Regular Expressions are a powerful syntax for finding string patterns within a file. Many different flavors of regular expressions exist and 010 Editor uses a syntax similar to Ruby/Perl as implemented by the Oniguruma regular expression library. To search for a regular expression, click the Options button in the Find Bar and enable the Search with Regular Expressions toggle (see the image below). Regular expressions can be used when performing a Find, Replace, Find In Files, or Replace In Files operation. Note that the letter 'R' will appear beside the word Options when regular expressions are enabled. The full syntax of regular expressions are beyond the scope of this document but the following contains an introduction to the major features of regular expressions. Warning: Some regular expressions can be very complex and using certain regular expressions containing lots of repetition operators can cause searches to be performed very slowly.
Matching Characters
Regular expressions look just like regular Find strings.

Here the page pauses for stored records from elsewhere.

Properties predicted by machine learning for real and hypothetical materials (not first-principles results):

ML-HSE06+SOC run on ZnSe/In0.75Al0.25As0.25P0.75 on GaSb(001) (remark: this method failed a lab check) finished: valence band offset (ZnSe relative to In0.75Al0.25As0.25P0.75) = -0.29 eV
ML-HSEsol run on Tb2SiO5 (Pnnm) (remark: 4f levels left out) finished: predicted VBM–CBM gap = 6.10 eV
an ML model of the study of adsorption in HSE06 (starting from r²SCAN+rVV10's structures) run on orthorhombic MgAgPd (Pnma), (001) slab finished: E_ads of CO (HSE06) = -0.61 eV
ML-DFT-r2SCAN run on trigonal Ti2Ge2Se5 (P-3m1) finished: bulk elastic modulus = 29.9 GPa
ML-DFT-r2SCAN run on amorphous Ni0.22B0.07N0.71 (remark: a learned potential made the glass) finished: energy of formation ΔEf = -0.05 eV per atom
ML-r²SCAN with HSE06 band edges run on monoclinic Sr2Ti3O8 (C2/m), N_O, in the growth that favours it most (remark: further charges may be stable) finished: defect formation energy at mid-gap = 1.92 eV
ML-DFT-r2SCAN run on Ca6MgO7 (R-3m) finished: effective mass of a hole (m*h) = 1.91 mₑ
ML-DFT-PBEsol run on hexagonal Fe2Co5Ni5 (P-62m) finished: intrinsic resistivity at 300 K = 3.07 μΩ-cm
ML-DFT-r2SCAN run on orthorhombic Sr2LaVN4 (Pmn21) finished: shear modulus G = 22.8 GPa
ML-DFT-r2SCAN run on Si (111) covered by Y2C, with segregated Ca finished: interface energy = -0.46 J m⁻²
ML-r²SCAN+rVV10 run on amorphous Si66Al29Ti5 oxide (remark: a learned potential made the glass) finished: modulus of elasticity in tension = 76 GPa
ML-r²SCAN+rVV10 run on amorphous germanium tantalum hafnium yttrium oxynitride (Ta/(Ge+Ta+Hf+Y) = 0.38, Hf/(Ge+Ta+Hf+Y) = 0.14, Y/(Ge+Ta+Hf+Y) = 0.09, N/(N+O) = 0.16) (remark: a learned potential made the glass) finished: modulus of elasticity in tension = 98 GPa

* TiC(100) covered by YPd3(100): ML-r2SCAN+rVV10 (remark: this method failed a lab check) work of separation 2.8 J/m²
* P6/mmm BaAg5(10-10) on I4/m Nb21S8(110): ML-r2SCAN+rVV10 (remark: this method failed a lab check) work of separation 2.5 J/m²
* CuAl2(211) covered by Bi(01-12): ML-r2SCAN+rVV10 (remark: this method failed a lab check) work of separation 1.1 J/m²
* ScSb(100) covered by Y5Si3(0001): ML-r2SCAN+rVV10 (remark: this method failed a lab check) work of separation 1.5 J/m²
* KPrO2(10-14) covered by TiN(100): ML-r2SCAN+rVV10 (remark: this method failed a lab check) work of separation 0.9 J/m²
* TlBiTe2(01-12) covered by cubic CdS(110): ML-r2SCAN+rVV10 (remark: this method failed a lab check) work of separation 0.4 J/m²
* orthorhombic CsPbBr3(010) covered by Ir(110): ML-r2SCAN+rVV10 (remark: this method failed a lab check) work of separation 1.4 J/m²
* GaAs(111)A covered by Cu3NbSe4(100), coincidence cell 2: ML-r2SCAN+rVV10 (remark: this method failed a lab check) work of separation 0.8 J/m²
# A fitted model's guesses for possibly hypothetical materials (not simulated directly)

[ML-r2SCAN+U] La2CuCrO6 [P-1], (100) surface, from the bulk band edges: valence band maximum below the vacuum level = 5.29 eV
[ML-r2SCAN+U] RbCdPO4 [Cmc21], (100) surface, from the bulk band edges: valence band maximum below the vacuum level = 6.24 eV
[ML-r2SCAN+rVV10] C9H10KNSb3 (001) [#4], from the bulk band edges: valence band maximum below the vacuum level = 3.76 eV
[ML-r2SCAN meta-GGA] MgSiAs2 [R-3c], (10-11) surface, from the bulk band edges: valence band maximum below the vacuum level = 4.57 eV
[ML-r2SCAN meta-GGA] Bi6BO6N3 [Cmcm], (010) surface, from the bulk band edges: valence band maximum below the vacuum level = 4.89 eV
[ML-HSE06 hybrid DFT] ZnSe (100) [#216], from the bulk band edges: valence band maximum below the vacuum level = 5.90 eV
[ML-r2SCAN meta-GGA] Si2S3 (22-43) [#148], from the bulk band edges: valence band maximum below the vacuum level = 6.36 eV
[ML-HSE06 hybrid DFT] Ga4CrV2Ge2O15 (100) [#109], from the bulk band edges: valence band maximum below the vacuum level = 7.04 eV
[ML-r2SCAN meta-GGA] HfZrRu4Si2 [P4/mmm], (110) surface, from the bulk band edges: valence band maximum below the vacuum level = 3.92 eV
[ML-r2SCAN meta-GGA] Sr6FeN5 [P63/mcm], (0001) surface, from the bulk band edges: valence band maximum below the vacuum level = 2.05 eV
[ML-HSE06 hybrid DFT] Gd2Ge2O7 [P-1], (11-1) surface, from the bulk band edges: valence band maximum below the vacuum level = 8.05 eV
[ML-HSE06 hybrid DFT] LiNb3O8 [C2/c], (010) surface, from the bulk band edges: valence band maximum below the vacuum level = 9.24 eV
[ML-HSE06 hybrid DFT] OsBa2O4 (010) [#61], from the bulk band edges: valence band maximum below the vacuum level = 2.72 eV
[ML-r2SCAN meta-GGA] PdCa2O4 (100) [#65], from the bulk band edges: valence band maximum below the vacuum level = 4.67 eV
[ML-r2SCAN+rVV10] Sn3WO6 [C2/c], (001) surface, from the bulk band edges: valence band maximum below the vacuum level = 6.17 eV
[ML-HSE06 hybrid DFT] V2RhAg2S6 (010) [#2], from the bulk band edges: valence band maximum below the vacuum level = 6.25 eV
[ML-HSE06 hybrid DFT] SiAs (31-1) [#12], from the bulk band edges: valence band maximum below the vacuum level = 5.33 eV
[ML-r2SCAN+rVV10] Sr3SnS4 [I4/mmm], (101) surface, from the bulk band edges: valence band maximum below the vacuum level = 3.98 eV
[ML-r2SCAN+U] VBiO4 (011) [#63], from the bulk band edges: valence band maximum below the vacuum level = 7.18 eV
[ML-r2SCAN+rVV10] SrMg2Sb2 [P-3m1], (11-20) surface, from the bulk band edges: valence band maximum below the vacuum level = 4.25 eV
[ML-HSE06 hybrid DFT] CuBaF4 (001) [#140], from the bulk band edges: valence band maximum below the vacuum level = 8.86 eV
[ML-r2SCAN meta-GGA] C28H20N6 (001) [#2], from the bulk band edges: valence band maximum below the vacuum level = 5.13 eV
[ML-HSE06 hybrid DFT] BiAsO4 (11-1) [#15], from the bulk band edges: valence band maximum below the vacuum level = 7.29 eV
[ML-HSE06 hybrid DFT] Mn3MoO6 [R-3], (41-50) surface, from the bulk band edges: valence band maximum below the vacuum level = 5.44 eV
[ML-HSE06 hybrid DFT] GaI2 (010) [#52], from the bulk band edges: valence band maximum below the vacuum level = 6.39 eV
[ML-r2SCAN+rVV10] Tl4Ta2S11 [P-1], (001) surface, from the bulk band edges: valence band maximum below the vacuum level = 5.22 eV
[ML-r2SCAN+U] SrNi(WO4)2 [R-3], (0001) surface, from the bulk band edges: valence band maximum below the vacuum level = 6.31 eV
[ML-r2SCAN meta-GGA] WPd8Bi2Li2O16 (110) [#87], from the bulk band edges: valence band maximum below the vacuum level = 4.46 eV
[ML-r2SCAN+rVV10] SbTe2 [C2/m], (010) surface, from the bulk band edges: valence band maximum below the vacuum level = 4.82 eV
[ML-r2SCAN+rVV10] NiHgCs2Cl6 (103) [#139], from the bulk band edges: valence band maximum below the vacuum level = 6.69 eV
[ML-r2SCAN meta-GGA] CuBi8Si7O28 (11-1) [#1], from the bulk band edges: valence band maximum below the vacuum level = 6.33 eV
[ML-HSE06 hybrid DFT] CrYSe3 (100) [#62], from the bulk band edges: valence band maximum below the vacuum level = 5.74 eV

For example, to find a string such as 'Green' just use the regular expression:
Green
Regular expressions use a number of special control characters to control how the searches are done and the special characters are: ".[]^$()/\*{}?+|". To search for any of these control characters include an extra '\' character before the control character. For example, to search for the string "5+6" use the regular expression:
5\+6
A number of special codes can be used to match characters:
- . - any character (except linefeeds)
- \w - a word character include letters, numbers, '_' and unicode characters
- \W - a non word character
- \s - a whitespace character includes tabs and spaces
- \S - a non whitespace chararacter
- \d - a decimal digit chararacter [0-9]
- \D - a non decimal digit character
- \h - a hexadecimal character [0-9a-fA-F]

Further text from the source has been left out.